There is no word that has received more different meanings, and which has struck minds in so many ways, as that of freedom. Some have taken it to be the ease of deposing the man to whom tyrannical power has been given ; others the faculty of electing the man whom they must obey ; others the right to bear arms, and be able to exercise violence ; still others, the privilege of being governed only by a man of their nation or by their own laws. [1] A certain people long identified freedom with the custom of wearing a long beard. [2] Some have attached that name to a form of government, and excluded the others. Those who had appreciated republican government placed it in that government ; those who had enjoyed monarchical government placed it in monarchy. [3] In short, everyone called freedom the government that conformed to his customs or inclinations ; and since in a republic one does not always have in plain view, and in such a present manner, the instruments of the ills one protests, and since even the laws there seem to speak more, and the executors of the law to speak less, it is ordinarily identified with republics, and excluded from monarchies.
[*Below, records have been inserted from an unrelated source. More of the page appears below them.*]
ML-HSE06+SOC gives the interface of Ge with Ge₀.₆₈₇₅Si₀.₃₁₂₅ (substrate: GaAs(001)) (remark: this method failed a lab check) a valence band lineup (Ge measured from Si₀.₃₁₂₅Ge₀.₆₈₇₅) of 0.23 eV.
ML-HSE06+SOC predicts that the interface of In₀.₂₅Al₀.₇₅As₀.₃₇₅P₀.₆₂₅ with Ga₀.₄₃₇₅Al₀.₅₆₂₅As (substrate: GaAs(001)) (remark: this method failed a lab check) has a valence band lineup (In₀.₂₅Al₀.₇₅As₀.₃₇₅P₀.₆₂₅ measured from Al₀.₅₆₂₅Ga₀.₄₃₇₅As) of -0.36 eV.
ML-HSE06+SOC gives the interface of InP with ZnTe₀.₆₂₅Se₀.₃₇₅ (substrate: In₀.₆₂₅Al₀.₃₇₅As(001)) (remark: this method failed a lab check) a valence band lineup (InP measured from ZnSe₀.₃₇₅Te₀.₆₂₅) of -0.17 eV.
ML-HSE06+SOC predicts that InP0.9375Sb0.0625/In0.0625Al0.9375As0.75Sb0.25 on GaSb(001) (remark: this method failed a lab check) has a valence band lineup (InP₀.₉₃₇₅Sb₀.₀₆₂₅ measured from In₀.₀₆₂₅Al₀.₉₃₇₅As₀.₇₅Sb₀.₂₅) of -0.13 eV.
ML-HSE06+SOC gives the interface of AlSb₀.₃₇₅As₀.₆₂₅ with In₀.₂₅Ga₀.₇₅As₀.₅₆₂₅Sb₀.₄₃₇₅ (substrate: GaSb(001)) (remark: this method failed a lab check) a valence band lineup (AlAs₀.₆₂₅Sb₀.₃₇₅ measured from In₀.₂₅Ga₀.₇₅As₀.₅₆₂₅Sb₀.₄₃₇₅) of -0.40 eV.
ML-HSE06+SOC predicts that Mg0.3125Cd0.6875Se/AlN on AlN(0001) (remark: this method failed a lab check) has a valence band lineup (Mg₀.₃₁₂₅Cd₀.₆₈₇₅Se measured from AlN) of 1.04 eV.
ML-HSE06+SOC predicts that the interface of Sn₀.₀₉₃₇₅Ge₀.₉₀₆₂₅ with In₀.₃₇₅Al₀.₁₂₅Ga₀.₅As₀.₅₆₂₅P₀.₄₃₇₅ (substrate: Si(001)) (remark: this method failed a lab check) has a valence band lineup (Ge₀.₉₀₆₂₅Sn₀.₀₉₃₇₅ measured from In₀.₃₇₅Al₀.₁₂₅Ga₀.₅As₀.₅₆₂₅P₀.₄₃₇₅) of 0.95 eV.
ML-HSE06+SOC predicts that the interface of Ga₀.₁₂₅In₀.₈₇₅P with InP₀.₇₅As₀.₂₅ (substrate: GaAs(001)) (remark: this method failed a lab check) has a valence band lineup (In₀.₈₇₅Ga₀.₁₂₅P measured from InAs₀.₂₅P₀.₇₅) of -0.23 eV.
ML-HSE06+SOC gives the interface of Al₀.₆₈₇₅Ga₀.₃₁₂₅As₀.₂₅P₀.₆₂₅Sb₀.₁₂₅ with InAs (substrate: Al₀.₁₂₅Ga₀.₈₇₅P(110)) (remark: this method failed a lab check) a valence band lineup (Al₀.₆₈₇₅Ga₀.₃₁₂₅As₀.₂₅P₀.₆₂₅Sb₀.₁₂₅ measured from InAs) of -0.83 eV.
ML-HSE06+SOC predicts that Al0.5625Ga0.4375Sb/Cd0.3125Mg0.6875Se on GaSb(001) (remark: this method failed a lab check) has a valence band lineup (Al₀.₅₆₂₅Ga₀.₄₃₇₅Sb measured from Cd₀.₃₁₂₅Mg₀.₆₈₇₅Se) of 1.86 eV.
ML-HSE06+SOC predicts that the interface of Ga₀.₆₈₇₅In₀.₃₁₂₅Sb with AlSb (substrate: AlP(001)) (remark: this method failed a lab check) has a valence band lineup (In₀.₃₁₂₅Ga₀.₆₈₇₅Sb measured from AlSb) of 0.63 eV.
ML-HSE06+SOC gives the interface of Ge₀.₉₀₆₂₅Si₀.₀₉₃₇₅ with Sn₀.₁₂₅Si₀.₈₇₅ (substrate: Ge(110)) (remark: this method failed a lab check) a valence band lineup (Si₀.₀₉₃₇₅Ge₀.₉₀₆₂₅ measured from Si₀.₈₇₅Sn₀.₁₂₅) of 0.35 eV.
ML-HSE06+SOC predicts that Zn0.375Cd0.625Se/Hg0.5Mg0.5S0.625Te0.375 on InP(001) (remark: this method failed a lab check) has a valence band lineup (Zn₀.₃₇₅Cd₀.₆₂₅Se measured from Hg₀.₅Mg₀.₅S₀.₆₂₅Te₀.₃₇₅) of -0.38 eV.
ML-HSE06+SOC gives the interface of Ga₀.₃₇₅In₀.₆₂₅Sb with AlAs (substrate: GaSb(110)) (remark: this method failed a lab check) a valence band lineup (In₀.₆₂₅Ga₀.₃₇₅Sb measured from AlAs) of 1.10 eV.
ML-HSE06+SOC predicts that the interface of Ge with Ge₀.₉₃₇₅Si₀.₀₆₂₅ (substrate: Si₀.₅Ge₀.₅(110)) (remark: this method failed a lab check) has a valence band lineup (Ge measured from Si₀.₀₆₂₅Ge₀.₉₃₇₅) of 0.07 eV.
ML-HSE06+SOC predicts that CdSe/In0.5Ga0.5Sb on GaSb(001) (remark: this method failed a lab check) has a valence band lineup (CdSe measured from In₀.₅Ga₀.₅Sb) of -1.56 eV.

In short, since in democracies the people appear to do more or less what they want, freedom has been identified with those sorts of governments, and power of the people has been conflated with the people’s freedom.

Notes

[1Cicero said, “I have copied Scævola’s edict allowing the Greeks to settle their differences amongst themselves in accordance with their laws, with the result that they consider themselves as free peoples.”

[2The Muscovites could not stand it when the czar Peter made them cut it off.

[3The Capadocians refused the republican state which the Romans offered them.